The idea behind the exhibition: to showcase the work and commitment of one of the few German designers to become famous in Japan in the 1980s and take this as the lever to present his oeuvre as a whole while also emphasizing the impact of Japan in the work of a truly magnetic German designer.

The impact of Japan: the re-focus on nature, the wish to strike a balance between nature and technology, the emphasis on form. What makes Colani’s work so fascinating when seen through Japanese eyes is the way he transposes these principles onto the modern technological world.

He watched how water flowed. New shapes for faucets arose. He studied how birds flew. New aerodynamic ideas took flight. He investigated how the hand functions. And more ergonomic appliances were born. This dovetailing of nature and design is a centuries-old tradition in Japan. Which is no doubt why in the 1980s the Japanese admiringly termed his work the “Biodesign of Tomorrow”. Not to forget the Romantic qualities such shapes breathe.

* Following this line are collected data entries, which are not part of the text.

First-principles data

According to transition-state theory with Eckart tunneling on ωB97M-V//ωB97X-D3(BJ), the gas-phase ligand exchange SiCl4 + AlI3 → SiCl3I + AlClI2 (remark: not checked against measurements) has a log₁₀[k∞(100 °C)/(cm³ molec⁻¹ s⁻¹)] of -25.7, a log₁₀[k∞(200 °C)/(cm³ molec⁻¹ s⁻¹)] of -23.5, a log₁₀[k∞(300 °C)/(cm³ molec⁻¹ s⁻¹)] of -22.0 and a log₁₀[k∞(400 °C)/(cm³ molec⁻¹ s⁻¹)] of -20.9.

According to HSE06, Zn on Ta's site in B-Ta2O5 [C2/c] (with the pure elements as reservoirs) (remark: not converged with the cell's size; a hybrid suits this metal reservoir poorly; not checked against measurements) has an E_form at the VBM (q = +3) of 6.31 eV.

At the PBEsol level, scandium-doped wurtzite AlN (4.17% of cation sites) (fully relaxed, one Al46Sc2N48 SQS, uniform switching through the layered hexagonal (P6_3/mmc) structure) (remark: not checked against measurements) shows a polarization switching barrier of 172.6 meV per formula unit and a total energy change on polarization reversal with the dopant configuration frozen of 0.0 meV per formula unit.

According to LAK ΔSCF on r2SCAN geometries, an In atom (with a share of the trapped electrons; neighbours O at 2.08, 2.13 and 2.17 Å; nearest metal In at 2.84 Å; 1.72 Å from the defect) at an O vacancy (charge 0; the missing O was bonded to 2 In and 2 Zn; nearest metals In at 1.7 Å, In at 2.2 Å, Zn at 2.2 Å, Zn at 2.6 Å and In at 3.4 Å) in amorphous In-Ga-Zn oxide (In:Ga:Zn = 4:2:3) (remark: not checked against measurements; a learned potential made the glass) has an In 3d core-level shift (CLS) from the mean In binding energy in the pristine film of -0.32 eV.

At the harmonic transition-state theory on optB88-vdW//rev-vdW-DF2 level, the reaction Rh(CH2CHCH2)3* + H* → Rh(CH2CHCH2)2* + CH3CHCH2* on Si-terminated MnP-type RhSi(011) (axes b < a < c) (remark: the same calculation in rev-vdW-DF2 missed its lab check on barriers; the saddle is only one stage's, and another may be higher; the barrier may be too low, as DFT didn't follow the whole path; DFT didn't follow the whole path) shows a log10 of the forward rate constant in s⁻¹ at 200 °C, per site at unit coverages of 2.2, a log10 of the forward rate constant in s⁻¹ at 300 °C, per site at unit coverages of 4.2, a log10 of the forward rate constant in s⁻¹ at 400 °C, per site at unit coverages of 5.6 and a 300 °C reverse rate constant per site at unit coverages, log10(k/s⁻¹) of -13.3.

According to HSE06 ΔSCF on r2SCAN+rVV10 geometries, a surface O atom (bonded to Ga and In, and to In of the adsorbate; 0.8 Å below the adsorbate-free surface's top heavy atom) beside reacted (3-dimethylaminopropyl)dimethylindium (split into C6H15InN (on O) and CH3 (on In)) on bare amorphous InGaZnO4 (coverage 0.86 per nm²) (remark: its lab check passed, but had no case like this; one small patch, and a learned potential made the glass; other products may be lower) has an O 1s binding energy (referenced to the vacuum level of the adsorbate-free surface, calibrated to one measured line) of 536.06 eV and an O 1s binding energy shift relative to the substrate peak of 0.01 eV.

At the ωB97M-V//r2SCAN+rVV10 level, the reaction O-H* + HfCl4 → O-HfCl3* + HCl on methylated amorphous SiO2 with 2.8 Si-CH3/nm² and 1.4 OH/nm² (model of SiOCH) (slab cell with a surface area of 1.45 nm²) (remark: r2SCAN+rVV10 missed its lab check on barriers; one patch of a glass that a learned potential made; the slab may have a lower form) shows a transition-state energy relative to the adsorbed state of 0.88 eV and a saddle-point energy relative to the isolated reactants of -0.22 eV.

At the r2SCAN level, a defect pair of a hydrogen interstitial and an yttrium dopant on a hafnium site (H_i–Y_Hf) in hafnium silicate [I41/amd] (charge 0, C1 symmetry, local vibrational mode: the 2nd highest of 4, a bend or wag of H across its bond to O) shows a KE(defect H)/KE(mode) of 0.85, a squared amplitude of the normalised mass-weighted eigenvector on one O atom at a distance of 0.99 Å from the defect H of 0.05, a squared amplitude of the normalized mass-weighted eigenvector on a Si atom close to the defect of 0.03 and a polar angle θ of the displacement relative to c (defect H) of 60 deg.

The famed Kyoto Institute of Technology is an ideal partner for the exhibition project, as it is in a superb position to do full justice to both the technological and cultural implications of Colani’s oeuvre.

The Museum for Kunst and Design, Kyoto, Japan
The Kyoto Institute of Technology is located 1.5 km north of the famous Imperial Palace. The Institute was founded in 1899 out of the idealist wish to marry modern technology with humanist values. And as of the early 20th century, the directors set about collecting exemplary design objects in order to point up this linkage of modern science and art.

A museum was purpose built to house the collection that soon accumulated – and it is here that the Colani exhibition will be held. For all concerned it is an opportunity to internationally showcase and celebrate that key theme in Colani’s oeuvre, the wedding of technology and humanity.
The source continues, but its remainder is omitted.